Hongkong Land got a boost from rising valuations for its investment properties (Getty Images)
Hongkong Land reported a full-year underlying profit of $458 million, down 8 percent from a year earlier, even as the Jardine Matheson-controlled developer declared 2025 a turning point in its transformation into an Asia-focused real estate investment manager.
The decline was driven by a further 7 percent drop in average rents across the group’s Central office portfolio in Hong Kong, where leasing rates slid to HK$94 ($12.02) per square foot for the year.
On a reported basis, however, the group swung to a net profit of $1.3 billion from a loss of $1.4 billion in 2024, after an $890 million net gain on investment property revaluations reversed last year’s deep writedowns.
“2025 was a landmark year for Hongkong Land,” CEO Michael Smith said Thursday in the results announcement. “The group’s financial position remains strong and is well positioned to take advantage of potential new investment opportunities in selected Asia gateway cities.”
Capital Recycling at 90%
Cumulative net proceeds of $3.6 billion had been announced or completed by the end of February, representing 90 percent of the group’s target to recycle at least $4 billion by the end of 2027, Hongkong Land said.
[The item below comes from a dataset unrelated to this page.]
crystal  space group  system  theory  remark  result  lab value
LaTh2PS4  P212121  -  r2SCAN+rVV10  -  density 6.70 g/cm³; cohesive energy 6.34 eV/atom  -
CsBi  I41/a  -  DFT-PBE  -  volume 52.5 Å³/atom  -
NiMnSe2  R3m  -  DFT (r2SCAN)  -  volume 18.1 Å³/atom  -
C40 tantalum disilicide  P6422  -  DFT-PBE  -  density 8.95 g/cm³; energy above competing phases -151 meV/atom; cohesive energy 6.23 eV/atom; states at Fermi level 0.36 per eV per atom  density 9.14 g/cm³ (hexagonal, theoretical density)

Hongkong Land chief executive Michael Smith is focusing on building the company’s fund management business (Image: Hongkong Land)
The centrepiece transaction was the formation of the Singapore Central Private Real Estate Fund, or SCPREF, seeded with prime commercial assets in the Marina Bay and Raffles districts, including equity interests in One Raffles Quay and Marina Bay Financial Centre Towers 1 and 2.
The fund closed in February with $6.4 billion in assets under management, with the Qatar Investment Authority and APG Asset Management as founding investors.
Proceeds also flowed from the sale of selected floors at One Exchange Square — the home of the Hong Kong Stock Exchange — for $810 million, and from divesting Southeast Asian developer MCL Land to Malaysia’s Sunway Group for net proceeds of over $650 million.
Net debt fell 30 percent to $3.58 billion as a result of the disposals, with the group deploying more than $330 million of recycled capital into share buybacks since April 2025, reducing shares in issue by 2.4 percent, the company said.
The full-year dividend rose 9 percent to $0.25 per share.
Mainland Writedowns Continue
The group took a further $371 million in post-tax non-cash provisions on its residential inventory in mainland China, where deteriorating market conditions have pushed projected selling prices below development cost — a similar charge to the $314 million recognised in 2024.
The build-to-sell segment, which the group is winding down entirely as part of its October 2024 pivot to a fund manager model, has been reclassified as a non-trading item. Excluding provisions, contributions from the segment fell 44 percent to $127 million.
A restructuring of the mainland residential operation is expected to produce annual savings of $50 million by 2028, Hongkong Land said.
Cautious on 2026
Smith said the group expects 2026 underlying profits to remain broadly unchanged from 2025, with Hong Kong office rental reversions still negative, though narrowing, and the ongoing Tomorrow’s Central luxury retail renovation at Landmark continuing to weigh on income.
New Prada and Saint Laurent flagship stores opened at Landmark late in the year — the Prada boutique being the brand’s largest in Asia Pacific — with more Maison openings expected through 2026.
The group’s total assets under management reached $50 billion at the end of February, up from $40 billion when Strategic Vision 2035 was announced, driven by the SCPREF launch and higher investment property valuations, the company said. Smith is set to discuss the group’s strategy for the region at the Mingtiandi Singapore Forum on 12 May.